United States, 291 F.2d 262, 265 (9th Cir.1961) (police acknowledged
purpose of arrest was to search [399
Mass. 491] defendant suspected of
carrying narcotics); Amador‑Gonzalez v. United States,
391 F.2d 308, 313‑314 (5th Cir.1968) (police suspected defendant was
carrying drugs, waited more than one hour after traffic offense before making
arrest, and never booked the defendant for the traffic offense). In the case before us, the motion judge
expressly rejected the defendant's argument of pretext; the arrest was made on probable cause, and
the defendant was charged with trespass simultaneously with the charges related
to illegal drugs. "[T]he validity
of an arrest is normally gauged by an objective standard rather than by inquiry
into the officer's presumed motives. If
this were not so, an arrest's validity could not be settled until long after
the event." United States v. McCambridge,
551 F.2d 865, 870 (1st Cir.1977).
"The legitimacy of an arrest for one offense ordinarily will not
depend on whether the officer subjectively believed that the arrest might lead
to incriminating information regarding another offense."
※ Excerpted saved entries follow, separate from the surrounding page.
Relaxed structures from a DFT study of MoO2Cl2 adsorbed on Mo(111)

They can include metastable forms and reference structures, such as a clean host or a free molecule. Learned potentials proposed many of the starting structures, and made any amorphous part.

A slab (Cl2Mo85O2), relaxed in rev-vdW-DF2 with the first 42 atoms held:
89
Lattice="11.7814 0 0 -5.8907 10.203 0 0 0 25" pbc="T T F"
Mo 9.257 0.486 6
Mo 1.683 1.943 6
Mo 5.891 3.401 6
Mo -1.683 4.859 6
Mo 2.525 6.316 6
Mo 6.732 7.774 6
Mo -0.841 9.231 6
Mo 6.732 0.972 6.909
Mo -0.841 2.429 6.909
Mo 3.366 3.887 6.909
Mo 7.574 5.344 6.909
Mo 0 6.802 6.909
Mo 4.208 8.26 6.909
Mo -3.366 9.717 6.909
Mo 0 0 7.818
Mo 4.208 1.458 7.818
Mo 8.415 2.915 7.818
Mo 0.842 4.373 7.818
Mo 5.049 5.83 7.818
Mo -2.525 7.288 7.818
Mo 1.683 8.745 7.818
Mo 9.257 0.486 8.727
Mo 1.683 1.943 8.727
Mo 5.891 3.401 8.727
Mo -1.683 4.859 8.727
Mo 2.525 6.316 8.727
Mo 6.732 7.774 8.727
Mo -0.841 9.231 8.727
Mo 6.732 0.972 9.636
Mo -0.841 2.429 9.636
Mo 3.366 3.887 9.636
Mo 7.574 5.344 9.636
Mo 0 6.802 9.636
Mo 4.208 8.26 9.636
Mo -3.366 9.717 9.636
Mo 0 0 10.545
Mo 4.208 1.458 10.545
Mo 8.415 2.915 10.545
Mo 0.842 4.373 10.545
Mo 5.049 5.83 10.545
Mo -2.525 7.288 10.545
Mo 1.683 8.745 10.545
Mo 9.263 0.49 11.473
Mo 1.684 1.941 11.453
Mo 5.889 3.397 11.473
Mo -1.687 4.859 11.462
Mo 2.532 6.316 11.463
Mo 6.729 7.775 11.467
Mo -0.85 9.236 11.467
Mo 6.732 0.967 12.386
Mo -0.834 2.439 12.395
Mo 3.35 3.88 12.377
Mo 7.572 5.333 12.381
Mo -0.006 6.805 12.38
Mo 4.208 8.255 12.392
Mo -3.379 9.72 12.384
Mo -0.004 0.012 13.307
Mo 4.177 1.464 13.321
Mo 8.448 2.913 13.308
Mo 0.836 4.378 13.267
Mo 5.034 5.806 13.299
Mo -2.546 7.298 13.3
Mo 1.682 8.745 13.292
Mo 1.681 1.972 14.24
Mo 5.877 3.359 14.232
Mo 2.493 6.292 14.248
Mo 6.717 7.744 14.243
Mo -0.85 9.242 14.234
Mo 9.276 0.486 14.251
Mo -1.642 4.858 14.264
Mo 6.733 0.965 15.014
Mo 7.562 5.321 15.002
Mo -0.028 6.86 15.003
Mo 4.192 8.218 15.01
Mo 3.357 3.913 15.099
Mo -3.381 9.678 15.088
Mo -0.834 2.447 15.152
Mo 1.673 8.761 15.741
Mo 8.37 2.939 15.762
Mo 5.088 5.84 15.767
Mo -2.553 7.228 15.765
Mo 5.834 10.125 15.808
Mo 4.252 1.407 15.863
Mo 0.745 4.545 15.908
Mo 1.668 2.139 16.858
O -0.241 1.524 16.985
Cl 3.875 3.256 17.527
Cl 2.89 0.01 17.588
O 0.968 3.825 17.613

A slab (Cl2Mo85O2), relaxed in rev-vdW-DF2 with the first 42 atoms held:
89
Lattice="11.7814 0 0 -5.8907 10.203 0 0 0 25" pbc="T T F"
Mo 9.257 0.486 6
Mo 1.683 1.943 6
Mo 5.891 3.401 6
Mo -1.683 4.859 6
Mo 2.525 6.316 6
Mo 6.732 7.774 6
Mo -0.841 9.231 6
Mo 6.732 0.972 6.909
Mo -0.841 2.429 6.909
Mo 3.366 3.887 6.909
Mo 7.574 5.344 6.909
Mo 0 6.802 6.909
Mo 4.208 8.26 6.909
Mo -3.366 9.717 6.909
Mo 0 0 7.818
Mo 4.208 1.458 7.818
Mo 8.415 2.915 7.818
Mo 0.842 4.373 7.818
Mo 5.049 5.83 7.818
Mo -2.525 7.288 7.818
Mo 1.683 8.745 7.818
Mo 9.257 0.486 8.727
Mo 1.683 1.943 8.727
Mo 5.891 3.401 8.727
Mo -1.683 4.859 8.727
Mo 2.525 6.316 8.727
Mo 6.732 7.774 8.727
Mo -0.841 9.231 8.727
Mo 6.732 0.972 9.636
Mo -0.841 2.429 9.636
Mo 3.366 3.887 9.636
Mo 7.574 5.344 9.636
Mo 0 6.802 9.636
Mo 4.208 8.26 9.636
Mo -3.366 9.717 9.636
Mo 0 0 10.545
Mo 4.208 1.458 10.545
Mo 8.415 2.915 10.545
Mo 0.842 4.373 10.545
Mo 5.049 5.83 10.545
Mo -2.525 7.288 10.545
Mo 1.683 8.745 10.545
Mo 2.525 6.314 11.448
Mo 9.262 0.486 11.466
Mo 1.68 1.948 11.47
Mo 5.881 3.41 11.465
Mo -1.675 4.862 11.473
Mo 6.725 7.77 11.474
Mo -0.846 9.233 11.462
Mo 6.725 0.974 12.372
Mo -0.842 2.421 12.391
Mo 3.36 3.899 12.374
Mo 7.577 5.334 12.386
Mo -0.001 6.81 12.394
Mo 4.194 8.263 12.398
Mo -3.359 9.707 12.382
Mo 4.184 1.471 13.289
Mo 8.412 2.906 13.292
Mo 0.846 4.382 13.31
Mo 5.027 5.835 13.312
Mo -2.511 7.283 13.305
Mo 1.68 8.748 13.264
Mo 5.887 10.18 13.304
Mo 1.686 1.925 14.223
Mo 5.882 3.378 14.221
Mo -1.667 4.856 14.24
Mo 2.51 6.341 14.219
Mo 6.716 7.744 14.241
Mo 9.234 0.441 14.259
Mo -0.798 9.216 14.256
Mo 6.691 1.019 15.005
Mo -0.847 2.4 15.002
Mo 7.587 5.31 15.003
Mo -3.352 9.704 15.003
Mo 3.36 3.863 15.13
Mo -0.062 6.806 15.159
Mo 4.242 8.301 15.158
Mo 8.406 2.924 15.742
Mo 0.044 0.038 15.774
Mo 4.199 1.394 15.807
Mo 0.808 4.337 15.816
Mo 5.078 5.821 15.816
Mo -2.584 7.313 15.771
Mo 1.61 8.918 15.875
Mo 2.449 6.527 16.704
O 0.56 5.938 17.017
O 4.294 7.242 17.016
Cl 3.639 3.094 17.523
Cl 1.763 8.502 18.224

A slab (Cl2Mo85O2), relaxed in rev-vdW-DF2 with the first 42 atoms held:
89
Lattice="11.7814 0 0 -5.8907 10.203 0 0 0 25" pbc="T T F"
Mo 9.257 0.486 6
Mo 1.683 1.943 6
Mo 5.891 3.401 6
Mo -1.683 4.859 6
Mo 2.525 6.316 6
Mo 6.732 7.774 6
Mo -0.841 9.231 6
Mo 6.732 0.972 6.909
Mo -0.841 2.429 6.909
Mo 3.366 3.887 6.909
Mo 7.574 5.344 6.909
Mo 0 6.802 6.909
Mo 4.208 8.26 6.909
Mo -3.366 9.717 6.909
Mo 0 0 7.818
Mo 4.208 1.458 7.818
Mo 8.415 2.915 7.818
Mo 0.842 4.373 7.818
Mo 5.049 5.83 7.818
Mo -2.525 7.288 7.818
Mo 1.683 8.745 7.818
Mo 9.257 0.486 8.727
Mo 1.683 1.943 8.727
Mo 5.891 3.401 8.727
Mo -1.683 4.859 8.727
Mo 2.525 6.316 8.727
Mo 6.732 7.774 8.727
Mo -0.841 9.231 8.727
Mo 6.732 0.972 9.636
Mo -0.841 2.429 9.636
Mo 3.366 3.887 9.636
Mo 7.574 5.344 9.636
Mo 0 6.802 9.636
Mo 4.208 8.26 9.636
Mo -3.366 9.717 9.636
Mo 0 0 10.545
Mo 4.208 1.458 10.545
Mo 8.415 2.915 10.545
Mo 0.842 4.373 10.545
Mo 5.049 5.83 10.545
Mo -2.525 7.288 10.545
Mo 1.683 8.745 10.545
Mo 9.252 0.493 11.464
Mo 1.679 1.949 11.457
Mo 5.894 3.405 11.464
Mo -1.681 4.853 11.47
Mo 2.528 6.309 11.47
Mo 6.732 7.771 11.467
Mo -0.841 9.23 11.467
Mo 6.735 0.968 12.395
Mo -0.84 2.422 12.38
Mo 3.365 3.875 12.382
Mo 7.569 5.334 12.387
Mo 0 6.793 12.383
Mo 4.208 8.256 12.39
Mo -3.366 9.719 12.402
Mo 11.766 0.012 13.259
Mo 4.202 1.475 13.263
Mo 8.428 2.908 13.31
Mo 0.848 4.34 13.314
Mo 5.038 5.807 13.303
Mo -2.539 7.29 13.283
Mo 1.684 8.751 13.292
Mo -1.676 4.865 14.23
Mo 2.502 6.305 14.227
Mo 6.695 7.789 14.248
Mo 9.294 0.47 14.267
Mo 1.681 1.933 14.264
Mo 5.873 3.358 14.265
Mo -0.84 9.247 14.253
Mo 6.756 0.965 15.024
Mo 7.563 5.337 15.005
Mo -0.011 6.807 15.002
Mo 4.189 8.232 15.016
Mo -3.367 9.683 15.011
Mo -0.88 2.417 15.099
Mo 3.396 3.896 15.097
Mo -2.542 7.267 15.733
Mo 1.669 8.741 15.738
Mo 8.372 2.943 15.775
Mo 0.799 4.457 15.844
Mo 5.088 5.848 15.768
Mo 4.232 1.365 15.878
Mo 5.916 10.109 15.885
Mo 1.645 2.007 16.959
Cl -0.593 3.175 17.527
Cl 2.685 4.308 17.525
O 0.644 0.469 17.582
O 3.385 1.416 17.571

A slab (Cl2Mo85O2), relaxed in rev-vdW-DF2 with the first 42 atoms held:
89
Lattice="11.7814 0 0 -5.8907 10.203 0 0 0 25" pbc="T T F"
Mo 9.257 0.486 6
Mo 1.683 1.943 6
Mo 5.891 3.401 6
Mo -1.683 4.859 6
Mo 2.525 6.316 6
Mo 6.732 7.774 6
Mo -0.841 9.231 6
Mo 6.732 0.972 6.909
Mo -0.841 2.429 6.909
Mo 3.366 3.887 6.909
Mo 7.574 5.344 6.909
Mo 0 6.802 6.909
Mo 4.208 8.26 6.909
Mo -3.366 9.717 6.909
Mo 0 0 7.818
Mo 4.208 1.458 7.818
Mo 8.415 2.915 7.818
Mo 0.842 4.373 7.818
Mo 5.049 5.83 7.818
Mo -2.525 7.288 7.818
Mo 1.683 8.745 7.818
Mo 9.257 0.486 8.727
Mo 1.683 1.943 8.727
Mo 5.891 3.401 8.727
Mo -1.683 4.859 8.727
Mo 2.525 6.316 8.727
Mo 6.732 7.774 8.727
Mo -0.841 9.231 8.727
Mo 6.732 0.972 9.636
Mo -0.841 2.429 9.636
Mo 3.366 3.887 9.636
Mo 7.574 5.344 9.636
Mo 0 6.802 9.636
Mo 4.208 8.26 9.636
Mo -3.366 9.717 9.636
Mo 0 0 10.545
Mo 4.208 1.458 10.545
Mo 8.415 2.915 10.545
Mo 0.842 4.373 10.545
Mo 5.049 5.83 10.545
Mo -2.525 7.288 10.545
Mo 1.683 8.745 10.545
Mo 9.26 0.486 11.463
Mo 1.679 1.945 11.467
Mo 5.892 3.399 11.466
Mo -1.679 4.867 11.474
Mo 2.52 6.307 11.466
Mo 6.735 7.78 11.465
Mo -0.848 9.225 11.45
Mo 6.728 0.957 12.398
Mo -0.839 2.428 12.387
Mo 3.362 3.885 12.386
Mo 7.573 5.343 12.388
Mo 0.007 6.804 12.393
Mo 4.207 8.254 12.385
Mo -3.361 9.72 12.38
Mo 0.017 0.005 13.303
Mo 4.194 1.447 13.274
Mo 8.408 2.905 13.284
Mo 0.832 4.39 13.312
Mo 5.037 5.825 13.292
Mo -2.508 7.303 13.304
Mo 1.676 8.722 13.266
Mo 9.255 0.452 14.241
Mo 5.87 3.374 14.244
Mo -1.695 4.875 14.247
Mo 6.72 7.773 14.216
Mo 1.708 1.945 14.264
Mo 2.509 6.36 14.283
Mo -0.835 9.231 14.252
Mo 6.749 0.971 15.019
Mo -0.849 2.427 15.007
Mo 3.36 3.888 15.016
Mo 7.554 5.337 15.001
Mo 4.239 8.255 15.016
Mo -3.386 9.749 15.11
Mo 0.014 6.768 15.163
Mo 8.42 2.9 15.732
Mo 5.046 5.812 15.737
Mo 11.732 0.029 15.772
Mo 0.843 4.305 15.771
Mo -2.588 7.237 15.811
Mo 4.224 1.548 15.867
Mo 1.777 8.812 15.905
Mo -0.787 9.136 16.903
O -0.907 7.154 16.989
Cl -3.342 8.947 17.55
O 1.026 8.976 17.619
Cl 4.89 1.072 18.153

A slab (Cl2Mo85O2), relaxed in rev-vdW-DF2 with the first 42 atoms held:
89
Lattice="11.7814 0 0 -5.8907 10.203 0 0 0 25" pbc="T T F"
Mo 9.257 0.486 6
Mo 1.683 1.943 6
Mo 5.891 3.401 6
Mo -1.683 4.859 6
Mo 2.525 6.316 6
Mo 6.732 7.774 6
Mo -0.841 9.231 6
Mo 6.732 0.972 6.909
Mo -0.841 2.429 6.909
Mo 3.366 3.887 6.909
Mo 7.574 5.344 6.909
Mo 0 6.802 6.909
Mo 4.208 8.26 6.909
Mo -3.366 9.717 6.909
Mo 0 0 7.818
Mo 4.208 1.458 7.818
Mo 8.415 2.915 7.818
Mo 0.842 4.373 7.818
Mo 5.049 5.83 7.818
Mo -2.525 7.288 7.818
Mo 1.683 8.745 7.818
Mo 9.257 0.486 8.727
Mo 1.683 1.943 8.727
Mo 5.891 3.401 8.727
Mo -1.683 4.859 8.727
Mo 2.525 6.316 8.727
Mo 6.732 7.774 8.727
Mo -0.841 9.231 8.727
Mo 6.732 0.972 9.636
Mo -0.841 2.429 9.636
Mo 3.366 3.887 9.636
Mo 7.574 5.344 9.636
Mo 0 6.802 9.636
Mo 4.208 8.26 9.636
Mo -3.366 9.717 9.636
Mo 0 0 10.545
Mo 4.208 1.458 10.545
Mo 8.415 2.915 10.545
Mo 0.842 4.373 10.545
Mo 5.049 5.83 10.545
Mo -2.525 7.288 10.545
Mo 1.683 8.745 10.545
Mo 5.885 3.396 11.446
Mo 9.251 0.481 11.464
Mo 1.688 1.948 11.467
Mo -1.682 4.855 11.464
Mo 2.522 6.317 11.466
Mo 6.734 7.772 11.467
Mo -0.841 9.241 11.471
Mo 6.741 0.973 12.393
Mo -0.841 2.426 12.376
Mo 3.369 3.895 12.389
Mo 7.565 5.331 12.4
Mo 0.004 6.801 12.382
Mo 4.207 8.259 12.381
Mo -3.363 9.719 12.391
Mo 4.221 1.483 13.305
Mo 8.404 2.894 13.274
Mo 0.858 4.379 13.303
Mo 5.033 5.818 13.28
Mo -2.534 7.273 13.28
Mo 1.678 8.761 13.309
Mo 5.88 10.202 13.291
Mo 1.672 1.956 14.232
Mo -1.691 4.841 14.245
Mo 6.724 7.764 14.246
Mo -0.847 9.225 14.24
Mo 9.243 0.514 14.267
Mo 5.894 3.403 14.262
Mo 2.552 6.319 14.257
Mo -0.834 2.425 15.012
Mo 7.579 5.338 15.039
Mo -0.005 6.801 15.002
Mo 4.202 8.274 15.013
Mo -3.369 9.717 14.999
Mo 6.758 0.93 15.157
Mo 3.318 3.92 15.16
Mo -2.526 7.271 15.732
Mo 5.889 10.195 15.737
Mo 4.179 1.436 15.81
Mo 0.766 4.407 15.771
Mo 1.679 8.677 15.775
Mo 8.56 2.986 15.86
Mo 5.089 5.984 15.855
Mo 5.804 3.297 16.878
O 5.87 1.285 16.989
O 3.796 3.093 16.989
Cl 7.915 3.138 18.174
Cl 5.364 5.369 18.17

Commonwealth v. Ceria, 13 Mass.App.Ct.
230, 235, 431 N.E.2d 608 (1982), and cases cited.
Judgments affirmed.
(FN1.) The by‑law so far as pertinent
reads as follows: "Any person, or
persons, who drives, operates, parks or leaves a motor vehicle on, or in, any
schoolyard, park, playground or beach, other than authorized persons, shall be
deemed a trespasser. Violators may be
arrested without a warrant. Any vehicle
used, or found in violation of this section may be towed at the expense of the
owner and under the direction of the Police Department."
(FN2.)
The Commonwealth did not pursue an interlocutory appeal of the dismissal of the
motor vehicle trespass indictment. See G.L. c. 278, § 28E (1984 ed.).